The Star

The most jaw-dropping documentaries of 2025: prepare to be shocked

Bernelee Vollmer|Published

'Sean Combs: The Reckoning' exposes the mogul’s alleged greed, manipulation and obsession with power and control.

Image: Picture: X/@flordemarte_5

2025 was one for documentaries that made me sit up, grab a coffee, and either gasp, cringe or shake my head at how wild reality can be.

Some had me laughing at the absurd, others left me seriously thinking about the world we live in. Here’s the lineup that I couldn’t stop talking about this year.

Bad Influence: The Dark Side of Kidfluencing

This one is a real eye-opener. Watching kids being groomed for clout while parents orchestrate every moment is unsettling, addictive, and deeply uncomfortable. You start wondering who’s really running the show: the kids, the parents or the algorithm.

Watching the pressure these children face, parents scripting their lives, and the mental health toll it takes is unsettling when you realise it’s real kids behind those Instagram smiles.

This doc is a must-watch because it’s a reality check: the curated, polished feeds you scroll past? There’s a cost, and it’s human.

Tiek Tok Boem

This Showmax original peeled back the filter on South Africa’s Afrikaans TikTok underworld, and hooboy, it did not hold back. Live streams full of chaos, insults, substance-use, and public freak-outs make you question the obsession with clout and clicks.

It’s messy, loud, and deeply uncomfortable, but it asks real questions about fame, culture, and social media validation. For anyone scrolling endlessly, this doc hits differently.

Beauty and the Bester

Netflix’s true-crime docuseries blew me away. Chronicling Thabo Bester, the “Facebook Rapist,” and his alleged accomplice/partner, it’s a story of manipulation, lies, prison escape, and legal battles that reads like a thriller but is all too real.

The court battles to stop it from airing only added fuel; watching it reminded me how charm, wealth and public image can hide danger. The series is raw, urgent, and impossible to ignore.

Trainwreck: Poop cruise

Image: Picture: X/ @DrAwesomeV2

Trainwreck: Poop Cruise

Yes, it’s exactly as gross and chaotic as it sounds. A cruise ship loses power, toilets stop working, and 4,000 people are stuck in a floating nightmare. It’s absurd, hilarious, horrifying, and completely human.

The doc digs into the panic, the ridiculous decisions, and the moments that make you wonder how something meant to be a luxury holiday went so, so wrong. Watching it, I kept thinking: this is one for the books, but also never again on a cruise.

The Perfect Neighbor

This one is chilling in a completely different way.
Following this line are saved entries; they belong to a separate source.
* the reaction CH3C(O)CHCHCHCH* + O* → CH2C(O)CHCHCHCH* + OH* on Rh(111): harmonic transition-state theory on rev-vdW-DF2 (remark: this method missed its lab check on barriers; the barrier may be too low, as DFT didn't follow the whole path) log10 of the forward rate constant in s⁻¹ at 200 °C, per site at unit coverages 2.6, log10 of the forward rate constant in s⁻¹ at 300 °C, per site at unit coverages 4.4, log10 of the forward rate constant in s⁻¹ at 400 °C, per site at unit coverages 5.7, lg(k_rev/s⁻¹) at 300 °C, site-normalised, unit coverages 4.3
* the reaction Ir(MeCp)(chd)* + O* → Ir(cyclo[CH2CHCHCHCHCH])(MeCp)* + OH* on Ir(111), chd: 1,3-cyclohexadiene: harmonic transition-state theory on RPBE//rev-vdW-DF2 log10 of the forward rate constant in s⁻¹ at 200 °C, per site at unit coverages 5.8, log10 of the forward rate constant in s⁻¹ at 300 °C, per site at unit coverages 7.2, log10 of the forward rate constant in s⁻¹ at 400 °C, per site at unit coverages 8.3, lg(k_rev/s⁻¹) at 300 °C, site-normalised, unit coverages 0.0
* dissociation of adsorbed AlF into adsorbed Al and F on Mo(321): harmonic transition-state theory on optB88-vdW//rev-vdW-DF2 (remark: the same calculation in rev-vdW-DF2 missed its lab check on barriers) log10 of the forward rate constant in s⁻¹ at 200 °C 7.5, log10 of the forward rate constant in s⁻¹ at 300 °C 8.3, log10 of the forward rate constant in s⁻¹ at 400 °C 8.9, lg(k_rev/s⁻¹) at 300 °C, site-normalised, unit coverages 7.4, log10 of the reactive sticking coefficient at 300 °C 0.0
* CH₂CH* dissociation to CH₂C* + H* at the (0001) surface of ruthenium: harmonic transition-state theory on r2SCAN+rVV10//rev-vdW-DF2 (remark: the same calculation in rev-vdW-DF2 missed its lab check on barriers) log10 of the forward rate constant in s⁻¹ at 200 °C 12.8, log10 of the forward rate constant in s⁻¹ at 300 °C 12.9, log10 of the forward rate constant in s⁻¹ at 400 °C 13.0, lg(k_rev/s⁻¹) at 300 °C, site-normalised, unit coverages 7.3
* Ta(CH₃)₃Cl₂(a) + H(a) → Ta(CH₃)₃Cl(a) + HCl(a) on TaSi₂(101̄2) (Si-terminated): harmonic transition-state theory on r2SCAN+rVV10//rev-vdW-DF2 (remark: the same calculation in rev-vdW-DF2 missed its lab check on barriers) log10 of the forward rate constant in s⁻¹ at 200 °C, per site at unit coverages -1.8, log10 of the forward rate constant in s⁻¹ at 300 °C, per site at unit coverages 0.9, log10 of the forward rate constant in s⁻¹ at 400 °C, per site at unit coverages 2.8, lg(k_rev/s⁻¹) at 300 °C, site-normalised, unit coverages 9.4
* bromine loss from adsorbed SiH₂Br (SiH₂Br* → SiH₂* + Br*) on the Mo/Si-terminated (110) slab of tetragonal MoSi₂: harmonic transition-state theory on rev-vdW-DF2 (remark: this method missed its lab check on barriers) log10 of the forward rate constant in s⁻¹ at 200 °C 11.4, log10 of the forward rate constant in s⁻¹ at 300 °C 11.7, log10 of the forward rate constant in s⁻¹ at 400 °C 11.8, lg(k_rev/s⁻¹) at 300 °C, site-normalised, unit coverages 7.4
* the reaction CH3CH2CH2* → CH3CHCH2* + H* on Al/Co-terminated CoAl(110): harmonic transition-state theory on rev-vdW-DF2 (remark: this method missed its lab check on barriers) log10 of the forward rate constant in s⁻¹ at 200 °C 12.1, log10 of the forward rate constant in s⁻¹ at 300 °C 12.1, log10 of the forward rate constant in s⁻¹ at 400 °C 12.1, lg(k_rev/s⁻¹) at 300 °C, site-normalised, unit coverages 4.9
* conversion of Ta(CH₃CH(CH₂)CH₃)Br₄ to Ta(CH₃C(CH₂)CH₃)Br₄ + H (all species adsorbed) on the Al termination of Al₃Ta(110): harmonic transition-state theory on r2SCAN+rVV10//rev-vdW-DF2 (remark: the same calculation in rev-vdW-DF2 missed its lab check on barriers; the barrier may be too low, as DFT didn't follow the whole path) log10 of the forward rate constant in s⁻¹ at 200 °C -2.9, log10 of the forward rate constant in s⁻¹ at 300 °C 0.1, log10 of the forward rate constant in s⁻¹ at 400 °C 2.2, lg(k_rev/s⁻¹) at 300 °C, site-normalised, unit coverages 4.2
* *AlH(CH₃)₂Cl + *Ir(CO)₃ → *Ir(CH₃)(CO)₃ + *AlH(CH₃)Cl on the mixed Al/Ir-terminated IrAl(110) surface: harmonic transition-state theory on RPBE//rev-vdW-DF2 (remark: a bond is so stretched that an adsorbate may be little more than its pieces) log10 of the forward rate constant in s⁻¹ at 200 °C, per site at unit coverages -3.7, log10 of the forward rate constant in s⁻¹ at 300 °C, per site at unit coverages -0.7, log10 of the forward rate constant in s⁻¹ at 400 °C, per site at unit coverages 1.5, lg(k_rev/s⁻¹) at 300 °C, site-normalised, unit coverages -3.6
* the reaction CoCl2* + Si* → CoCl* + SiCl* on Si-terminated CoSi2(111): harmonic transition-state theory on r2SCAN+rVV10//rev-vdW-DF2 (remark: the same calculation in rev-vdW-DF2 missed its lab check on barriers) log10 of the forward rate constant in s⁻¹ at 200 °C, per site at unit coverages 6.6, log10 of the forward rate constant in s⁻¹ at 300 °C, per site at unit coverages 7.7, log10 of the forward rate constant in s⁻¹ at 400 °C, per site at unit coverages 8.5, lg(k_rev/s⁻¹) at 300 °C, site-normalised, unit coverages 4.2
* dissociation step *Al(CH₂CHCH₂)(C₂H₅) → *Al(CH₂CHCH₂) + *C₂H₅ on the (110) facet of NiAl terminated by both Al and Ni: harmonic transition-state theory on RPBE//rev-vdW-DF2 log10 of the forward rate constant in s⁻¹ at 200 °C 4.3, log10 of the forward rate constant in s⁻¹ at 300 °C 5.9, log10 of the forward rate constant in s⁻¹ at 400 °C 7.0, lg(k_rev/s⁻¹) at 300 °C, site-normalised, unit coverages 8.6
* C₂H₆* → 2 CH₃* on the Si-terminated TiSi(210) surface (b < c < a): harmonic transition-state theory on r2SCAN+rVV10//rev-vdW-DF2 (remark: the same calculation in rev-vdW-DF2 missed its lab check on barriers) log10 of the forward rate constant in s⁻¹ at 200 °C -14.6, log10 of the forward rate constant in s⁻¹ at 300 °C -10.0, log10 of the forward rate constant in s⁻¹ at 400 °C -6.7, lg(k_rev/s⁻¹) at 300 °C, site-normalised, unit coverages -5.3, log10 of the reactive sticking coefficient at 300 °C -21.6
Simulation summary

- ordered MgGe₂TeS₀.₅Se₁.₅ (No. 8): PET-OMAD-S (machine-learned potential) (remark: doubtful: the cell and its end members may not have kept one structure) mixing energy relative to Mg₂Ge₄S₃Se₃ and Mg₂Ge₄Te₃Se₃ in the Cm structure -8.007 meV/atom
- HgS (No. 59): GGA-PBEsol ρ 6.930 g/cc, average nearest-neighbor distance 2.516 Å, lattice parameter a 4.182 Å, b-axis lattice constant 12.94 Å, length of lattice vector c 6.183 Å, average of the 4 shortest interatomic distances from the S site 2.560 Å [measured: HgS (cinnabar, P3121): density 8.12 g/cm³ (293 K)]
- hexagonal MoP: MS2 mean atomic volume 14 A^3/atom [measured: volume 14.35 Å³/atom (diffraction)]
- ordered Cd₀.₂Zn₀.₈Te₀.₈S₀.₂ (No. 82): GGA-PBEsol (remark: without LO-TO splitting) highest-frequency Γ mode without LO–TO splitting 283 cm^-1
- Y₂RhAuAl₄ (No. 38): PET-OMAD-S (machine-learned potential) formation energy from the elements -0.8 eV/atom
- TaNi₂Si₂ (No. 139): HSEsol softest optical mode frequency at q = 0 (negative if unstable) 140.3 cm^-1
- 10H-SiC (No. 156), +1% (101̄0) biaxial strain, out-of-plane dimension fixed: optB86b-vdW calculated Eg 1.9 eV [measured: unstrained SiC (6H, P63mc): band gap 3.05 eV (298 K)]
- BiBr3 (C2/m): rVV10 mean atomic volume 36 A^3/atom [measured: volume 36.37 Å³/atom (diffraction)]
- LiZrIrSi (F-43m): PET-MAD-S 1.6 (machine-learned potential) polycrystalline longitudinal elastic wave velocity vl 5.125 km s⁻¹, polycrystalline transverse sound velocity 2.663 km s⁻¹, elastic Debye temperature θD 360.7 K
- ordered Mg₀.₅Cd₀.₅Te₀.₂₅S₀.₇₅ (No. 8): GGA-PBEsol (remark: doubtful) ε∞ (isotropic average) 5.711, isotropically averaged refractive index n(λ → ∞) 2.390
- ordered RuGe₀.₂₅Si₀.₇₅ (No. 146): rev-vdW-DF2 (remark: doubtful: it includes the strain energy of another functional's geometry) formation energy from the elements -0.5 eV/atom
- WO3 (P-421m), -1.5% biaxial strain in the (001) plane: MACE-MPA-0 (machine-learned potential) E(ε) − E(0) 7.253 meV/atom, mean biaxial stress (tension positive) -6.092 GPa
- RuCuGa₂ (No. 123), using the RuIrGa₂ cell parameters: GGA-PBEsol density of states N(E) averaged over approximately EF ± 0.2 eV 0.486 states/eV per atom, average band velocity magnitude at EF 5.436 10⁵ m/s, direction-averaged Drude plasma frequency 6.013 eV, ab-plane unscreened plasma frequency 6.383 eV, c-axis unscreened plasma energy 5.196 eV, orientationally averaged ρλ figure of merit 9.362 10⁻¹⁶ Ω m²
- ordered Rb₀.₅Li₀.₅Br (No. 71), ε_[100] = +0.75%, uniaxial: DD-r²SCANH calculated Eg 7.3 eV
- WC-type NbN, [112̄0], [0001] shear strain component = +1.2%: optB88-vdW (remark: without LO-TO splitting) highest-frequency Γ mode without LO–TO splitting 522 cm^-1
- CuPt₃ (No. 47): HSE density of states N(E) averaged over approximately EF ± 0.2 eV 0.783 states/eV per atom, average band velocity magnitude at EF 5.501 10⁵ m/s
- AgCNS (No. 160): r²SCAN (remark: without LO-TO splitting) highest-frequency Γ mode without LO–TO splitting 2232 cm^-1 [measured: AgCNS (C2/c): highest zone-centre phonon 2150 cm⁻¹ (powder, Raman)]
- In₅Sn (No. 65): LDA (remark: doubtful) density of states N(E) averaged over approximately EF ± 0.2 eV 0.427 states/eV per atom
- ZrSi (No. 225): GGA-PBEsol electron-phonon resistivity at 300 K 33 μΩ cm [measured: ZrSi (B27, Pnma): resistivity 49.4 μΩ cm]
- LaLuTa₂O₈ (No. 5): MACE-MPA-0 (machine-learned potential) formation energy from the elements -3.4 eV/atom
- VInF₃ (No. 221): PBEsol+SOC max. atomic spin moment ms 2.605 μ_B, maximum absolute m_orb over all atomic sites 0.040 μ_B
- ordered Al₀.₅Ga₀.₅N (No. 115): GGA-PBEsol ρ 4.743 g/cc, average nearest-neighbor distance 1.914 Å, lattice parameter a 3.141 Å, length of lattice vector c 8.851 Å, average of the 4 shortest interatomic distances from the Ga site 1.943 Å
- In3AlBi4 (R3m): HISS mean atomic volume 36 A^3/atom
- Na₂AcYS₄ (No. 10), under 6 GPa pressure: HSE (remark: without LO-TO splitting) highest-frequency Γ mode without LO–TO splitting 302 cm^-1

A neighbour dispute that spirals into tragedy, told through 911 calls and real footage, isn’t easy to watch, but it’s impossible to ignore.

It reminded me how fragile “normal life” really is and how quickly small tensions can explode. It’s gripping, sobering, and stays with you, the kind of documentary you can’t switch off halfway.

Sean Combs: The Reckoning

This is probably going to be the most talked about as it's one of the biggest moments in the entertainment industry, not just for this year but for life.

It shook me hard. Growing up loving his music, seeing the allegations, the power dynamics, and the control he allegedly had over people, it’s confronting. 

Glamour collides with dark secrets, and suddenly the music world feels less shiny and more … complicated. Watching it, you can’t help but question fame, power, and what we choose to idolise.

As we reflect on the documentaries that shaped 2025, it's clear that this year's offerings have not only entertained but also provoked critical conversations about our society.

From the unsettling realities of kidfluencing to the gripping narratives of true crime, these films have challenged us to confront uncomfortable truths and question the world around us.